* Exercise:
This exercise needs the complete data reproduced exactly.

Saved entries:
Simulation summary

Q: What does DFT (PBEsol) give for ordered Mg₀.₂₅Zn₀.₇₅O in P3m1 (-3.6% biaxial strain in the (0001) plane, other dimensions held)?
A: The avg. NN distance rNN is 1.925 Å, the shortest Mg–X distance (X in the first shell) is 1.910 Å and the longest center-to-vertex distance in the Mg coordination polyhedron is 1.929 Å.

Q: What does WC give for Nb2Si2Ge3C in Fmm2?
A: The Fermi-level density of states is 0.633 states/eV per atom.

Task: estimate the AM05 result for Mo₅N₆Zr in C2/m.
Answer: ΔHf -0.72 eV atom⁻¹

Task: estimate the SCAN result for Mo₃S₆Se₂Ta in P3m1.
Answer: electronic density of states near the Fermi level (within about 0.4 eV) 0.172 states/eV per atom

Q: What does optB88-vdW give for Ge3SiO8 in C2/m?
A: The electron band mass is 0.29 mₑ.

Task: estimate the BLYP result for ordered GaP₀.₅Sb₀.₅ in P3m1.
Answer: electronic density of states near the Fermi level (within about 0.2 eV) 0.069 states/eV per atom

Task: estimate the r2SCAN meta-GGA result for AsTi in Fm3̄m.
Answer: V/N 17.3 Å³/atom

Q: What does TPSS give for BiO₆Sn₂Ta in Pmm2?
A: The electron band mass is 0.64 mₑ.

Task: estimate the PET-MAD-S 1.6 (machine-learned potential) result for cuprite (Cu₂O) (+1% biaxial strain in the (111) plane).
Answer: V/N 12.7 Å³/atom
When unstrained Cu2O (Pn-3m) is measured, the volume is 12.96 Å³/atom (diffraction).

Q: What does EAM (force field) give for Zr5CuPb3 in P63/mcm (+0.5% biaxial strain in the (0001) plane) (remark: doubtful: it relaxed to a cell whose proportions differ from the given one's by over 8%)?
A: The V/N is 26.4 Å³/atom.

Task: estimate the DFT (PBE) result for As₃PS₁₂Zr₂ in Pm (+1.5% shear strain between [001] and [010]) (remark: without LO-TO splitting).
Answer: highest Γ-point phonon frequency 607 1/cm

Q: What does DFT (PBE) give for C₂PbTi₄Zn in P6̄m2 (-3% uniaxial strain along [11-20])?
A: The V/N is 14.6 Å³/atom.

Task: estimate the DFT-LDA result for ordered MoS₀.₂₅Se₀.₂₅Te₁.₅ in Pm (+1% uniaxial strain along [010]).
Answer: calculated lowest direct band-gap energy E_dir 0.647 eV

Q: What does DFT (PBE) give for Mo₃N₄Ta₃ in P4mm?
A: The unit-cell parameter a is 3.045 Å, the unit-cell parameter c is 12.66 Å, the crystal density is 12.54 g/cc, the avg. NN distance rNN is 2.179 Å, the shortest Ta–X distance (X in the first shell) is 2.179 Å and the longest center-to-vertex distance in the Ta coordination polyhedron is 2.284 Å.

Q: What does MACE-MPA-0 (machine-learned potential) give for Ti2Mo2Ge3Si5 in Amm2?
A: The polycrystalline shear modulus in the Voigt-Reuss-Hill approximation is 120.5 GPa, the E_Hill is 288.1 GPa, the ν_VRH is 0.195, the polycrystalline longitudinal elastic wave velocity vl is 7.120 km s⁻¹, the polycrystalline transverse sound velocity is 4.383 km s⁻¹ and the Debye characteristic temperature from elastic data is 594.0 K.

Q: What does DFT (PBE) give for MnO₂Zn in Pm (on the lattice of CoZnO2)?
A: The magnetic moment is 0.00 Bohr magnetons per atom.

Q: What does r2SCAN meta-GGA give for monoclinic Ga₂O₃ (-1.2% biaxial strain in the (001) plane)?
A: The calculated band gap Eg is 3.06 eV.
In experiments on unstrained Ga2O3 (beta, monoclinic, C2/m), the band gap is 4.6 eV (powder, 300 K, diffuse reflectance).

Q: What does PBE+D3 give for Ga4Te3Se in P-6m2 (remark: doubtful: it includes the strain energy of another functional's geometry)?
A: The energy relative to the P3m1 ordering is -0.092 meV atom⁻¹.

Task: estimate the SevenNet-l3i5 (machine-learned potential) result for rhombohedral BiFeO₃ in R3c (+1% biaxial strain in the (0001) plane).
Answer: E_strain 2.085 meV atom⁻¹ and mean biaxial stress (tension positive) 2.592 GPa

Q: What does DFT (PBEsol) give for CoSi₂V in P4/mmm?
A: The crystal density is 6.021 g/cc, the avg. NN distance rNN is 2.477 Å, the unit-cell parameter a is 3.783 Å, the unit-cell parameter c is 3.200 Å and the ⟨dNN⟩ (V site, 12-fold coordination) is 2.543 Å.

Task: estimate the SCAN result for In4YAl3N8 in Cm (remark: doubtful).
Answer: hole eff. mass (directional harmonic avg.) 0.555 mₑ

Q: What does DFT (PBEsol) give for AlN₃Sc₂ in P3̄m1?
A: The V/N is 10.2 Å³/atom.

Task: estimate the HSE06@PBE result for MgCd2O3 in P3m1 (at 16 GPa).
Answer: calculated band gap Eg 1.54 eV

Q: What does PET-OMat-S (machine-learned potential) give for Fe₂Mn in P3̄m1 (-3% biaxial strain in the (0001) plane)?
A: The E_strain is 7.285 meV atom⁻¹ and the mean biaxial stress (tension positive) is -6.904 GPa.

Task: estimate the DFT (PBE) result for KYF4 in R-3m.
Answer: stiffness matrix element C33 70.16 GPa, stiffness matrix element C44 25.46 GPa, ν_VRH 0.273, polycrystalline longitudinal elastic wave velocity vl 4.966 km s⁻¹, polycrystalline transverse sound velocity 2.777 km s⁻¹ and Debye characteristic temperature from elastic data 361.7 K

Q: What does EAM (force field) give for Co₂TaTi in P4/mmm?
A: The bulk modulus K is 145 GPa.

Task: estimate the PET-OMat-S (machine-learned potential) result for ordered Cd₀.₅Hg₀.₅S₀.₅Te₀.₅ in P3m1.
Answer: stiffness matrix element C44 7.21 GPa, ν_VRH 0.394, polycrystalline longitudinal elastic wave velocity vl 2.867 km s⁻¹, polycrystalline transverse sound velocity 1.200 km s⁻¹ and Debye characteristic temperature from elastic data 127.8 K

Q: What does PET-OMat-S (machine-learned potential) give for In₄NP₂Sb in P4̄m2?
A: The stiffness matrix element C44 is 32.11 GPa, the ν_VRH is 0.319, the hardness (Vickers, empirical estimate) is 3.691 GPa, the polycrystalline longitudinal elastic wave velocity vl is 4.149 km s⁻¹, the polycrystalline transverse sound velocity is 2.139 km s⁻¹ and the Debye characteristic temperature from elastic data is 242.2 K.

Q: What does PW91 give for ordered In₀.₅Al₀.₅Sb in R3m (remark: doubtful: the gap is so narrow that the bands may be inverted)?
A: The hole eff. mass (directional harmonic avg.) is 0.049 mₑ.

Task: estimate the r2SCAN meta-GGA result for alpha-PbO2-type SnO2 in Pbcn.
Answer: longest center-to-vertex distance in the Sn coordination polyhedron 2.107 Å

Q: What does PET-OMat-S (machine-learned potential) give for AsCrLaS in P4/nmm (remark: without LO-TO splitting)?
A: The highest Γ-point phonon frequency is 298 1/cm.

Q: What does r2SCAN+D3(BJ) give for NbSe₈W₃ in Pmm2 (-3% uniaxial strain along [100])?
A: The V/N is 20.4 Å³/atom.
Calculated properties

compound; symmetry; case; theory; remark; surface energy [J/m2]
MnN; I4/m; (110) surface, 15.8 Å film; HSE12; doubtful: it includes the strain energy of another functional's geometry; 0.96
Nb8Fe; #69; (010) face, 4.8 Å thick film; HISS; doubtful: it includes the strain energy of another functional's geometry; 2.67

Calculated properties

Formula; Space group; Functional; Formation energy [eV per atom]
Al4IrRh3; Im-3m, No. 229; PET-OMAD-S (machine-learned potential); -1.06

* Answer space:
Simulation summary

Q: What does DFT (PBEsol) give for ordered Mg₀.₂₅Zn₀.₇₅O in P3m1 (-3.6% biaxial strain in the (0001) plane, other dimensions held)?
A: The avg. NN distance rNN is 1.925 Å, the shortest Mg–X distance (X in the first shell) is 1.910 Å and the longest center-to-vertex distance in the Mg coordination polyhedron is 1.929 Å.

Q: What does WC give for Nb2Si2Ge3C in Fmm2?
A: The Fermi-level density of states is 0.633 states/eV per atom.

Task: estimate the AM05 result for Mo₅N₆Zr in C2/m.
Answer: ΔHf -0.72 eV atom⁻¹

Task: estimate the SCAN result for Mo₃S₆Se₂Ta in P3m1.
Answer: electronic density of states near the Fermi level (within about 0.4 eV) 0.172 states/eV per atom

Q: What does optB88-vdW give for Ge3SiO8 in C2/m?
A: The electron band mass is 0.29 mₑ.

Task: estimate the BLYP result for ordered GaP₀.₅Sb₀.₅ in P3m1.
Answer: electronic density of states near the Fermi level (within about 0.2 eV) 0.069 states/eV per atom

Task: estimate the r2SCAN meta-GGA result for AsTi in Fm3̄m.
Answer: V/N 17.3 Å³/atom

Q: What does TPSS give for BiO₆Sn₂Ta in Pmm2?
A: The electron band mass is 0.64 mₑ.

Task: estimate the PET-MAD-S 1.6 (machine-learned potential) result for cuprite (Cu₂O) (+1% biaxial strain in the (111) plane).
Answer: V/N 12.7 Å³/atom
When unstrained Cu2O (Pn-3m) is measured, the volume is 12.96 Å³/atom (diffraction).

Q: What does EAM (force field) give for Zr5CuPb3 in P63/mcm (+0.5% biaxial strain in the (0001) plane) (remark: doubtful: it relaxed to a cell whose proportions differ from the given one's by over 8%)?
A: The V/N is 26.4 Å³/atom.

Task: estimate the DFT (PBE) result for As₃PS₁₂Zr₂ in Pm (+1.5% shear strain between [001] and [010]) (remark: without LO-TO splitting).
Answer: highest Γ-point phonon frequency 607 1/cm

Q: What does DFT (PBE) give for C₂PbTi₄Zn in P6̄m2 (-3% uniaxial strain along [11-20])?
A: The V/N is 14.6 Å³/atom.

Task: estimate the DFT-LDA result for ordered MoS₀.₂₅Se₀.₂₅Te₁.₅ in Pm (+1% uniaxial strain along [010]).
Answer: calculated lowest direct band-gap energy E_dir 0.647 eV

Q: What does DFT (PBE) give for Mo₃N₄Ta₃ in P4mm?
A: The unit-cell parameter a is 3.045 Å, the unit-cell parameter c is 12.66 Å, the crystal density is 12.54 g/cc, the avg. NN distance rNN is 2.179 Å, the shortest Ta–X distance (X in the first shell) is 2.179 Å and the longest center-to-vertex distance in the Ta coordination polyhedron is 2.284 Å.

Q: What does MACE-MPA-0 (machine-learned potential) give for Ti2Mo2Ge3Si5 in Amm2?
A: The polycrystalline shear modulus in the Voigt-Reuss-Hill approximation is 120.5 GPa, the E_Hill is 288.1 GPa, the ν_VRH is 0.195, the polycrystalline longitudinal elastic wave velocity vl is 7.120 km s⁻¹, the polycrystalline transverse sound velocity is 4.383 km s⁻¹ and the Debye characteristic temperature from elastic data is 594.0 K.

Q: What does DFT (PBE) give for MnO₂Zn in Pm (on the lattice of CoZnO2)?
A: The magnetic moment is 0.00 Bohr magnetons per atom.

Q: What does r2SCAN meta-GGA give for monoclinic Ga₂O₃ (-1.2% biaxial strain in the (001) plane)?
A: The calculated band gap Eg is 3.06 eV.
In experiments on unstrained Ga2O3 (beta, monoclinic, C2/m), the band gap is 4.6 eV (powder, 300 K, diffuse reflectance).

Q: What does PBE+D3 give for Ga4Te3Se in P-6m2 (remark: doubtful: it includes the strain energy of another functional's geometry)?
A: The energy relative to the P3m1 ordering is -0.092 meV atom⁻¹.

Task: estimate the SevenNet-l3i5 (machine-learned potential) result for rhombohedral BiFeO₃ in R3c (+1% biaxial strain in the (0001) plane).
Answer: E_strain 2.085 meV atom⁻¹ and mean biaxial stress (tension positive) 2.592 GPa

Q: What does DFT (PBEsol) give for CoSi₂V in P4/mmm?
A: The crystal density is 6.021 g/cc, the avg. NN distance rNN is 2.477 Å, the unit-cell parameter a is 3.783 Å, the unit-cell parameter c is 3.200 Å and the ⟨dNN⟩ (V site, 12-fold coordination) is 2.543 Å.

Task: estimate the SCAN result for In4YAl3N8 in Cm (remark: doubtful).
Answer: hole eff. mass (directional harmonic avg.) 0.555 mₑ

Q: What does DFT (PBEsol) give for AlN₃Sc₂ in P3̄m1?
A: The V/N is 10.2 Å³/atom.

Task: estimate the HSE06@PBE result for MgCd2O3 in P3m1 (at 16 GPa).
Answer: calculated band gap Eg 1.54 eV

Q: What does PET-OMat-S (machine-learned potential) give for Fe₂Mn in P3̄m1 (-3% biaxial strain in the (0001) plane)?
A: The E_strain is 7.285 meV atom⁻¹ and the mean biaxial stress (tension positive) is -6.904 GPa.

Task: estimate the DFT (PBE) result for KYF4 in R-3m.
Answer: stiffness matrix element C33 70.16 GPa, stiffness matrix element C44 25.46 GPa, ν_VRH 0.273, polycrystalline longitudinal elastic wave velocity vl 4.966 km s⁻¹, polycrystalline transverse sound velocity 2.777 km s⁻¹ and Debye characteristic temperature from elastic data 361.7 K

Q: What does EAM (force field) give for Co₂TaTi in P4/mmm?
A: The bulk modulus K is 145 GPa.

Task: estimate the PET-OMat-S (machine-learned potential) result for ordered Cd₀.₅Hg₀.₅S₀.₅Te₀.₅ in P3m1.
Answer: stiffness matrix element C44 7.21 GPa, ν_VRH 0.394, polycrystalline longitudinal elastic wave velocity vl 2.867 km s⁻¹, polycrystalline transverse sound velocity 1.200 km s⁻¹ and Debye characteristic temperature from elastic data 127.8 K

Q: What does PET-OMat-S (machine-learned potential) give for In₄NP₂Sb in P4̄m2?
A: The stiffness matrix element C44 is 32.11 GPa, the ν_VRH is 0.319, the hardness (Vickers, empirical estimate) is 3.691 GPa, the polycrystalline longitudinal elastic wave velocity vl is 4.149 km s⁻¹, the polycrystalline transverse sound velocity is 2.139 km s⁻¹ and the Debye characteristic temperature from elastic data is 242.2 K.

Q: What does PW91 give for ordered In₀.₅Al₀.₅Sb in R3m (remark: doubtful: the gap is so narrow that the bands may be inverted)?
A: The hole eff. mass (directional harmonic avg.) is 0.049 mₑ.

Task: estimate the r2SCAN meta-GGA result for alpha-PbO2-type SnO2 in Pbcn.
Answer: longest center-to-vertex distance in the Sn coordination polyhedron 2.107 Å

Q: What does PET-OMat-S (machine-learned potential) give for AsCrLaS in P4/nmm (remark: without LO-TO splitting)?
A: The highest Γ-point phonon frequency is 298 1/cm.

Q: What does r2SCAN+D3(BJ) give for NbSe₈W₃ in Pmm2 (-3% uniaxial strain along [100])?
A: The V/N is 20.4 Å³/atom.
Calculated properties

compound; symmetry; case; theory; remark; surface energy [J/m2]
MnN; I4/m; (110) surface, 15.8 Å film; HSE12; doubtful: it includes the strain energy of another functional's geometry; 0.96
Nb8Fe; #69; (010) face, 4.8 Å thick film; HISS; doubtful: it includes the strain energy of another functional's geometry; 2.67

Calculated properties

Formula; Space group; Functional; Formation energy [eV per atom]
Al4IrRh3; Im-3m, No. 229; PET-OMAD-S (machine-learned potential); -1.06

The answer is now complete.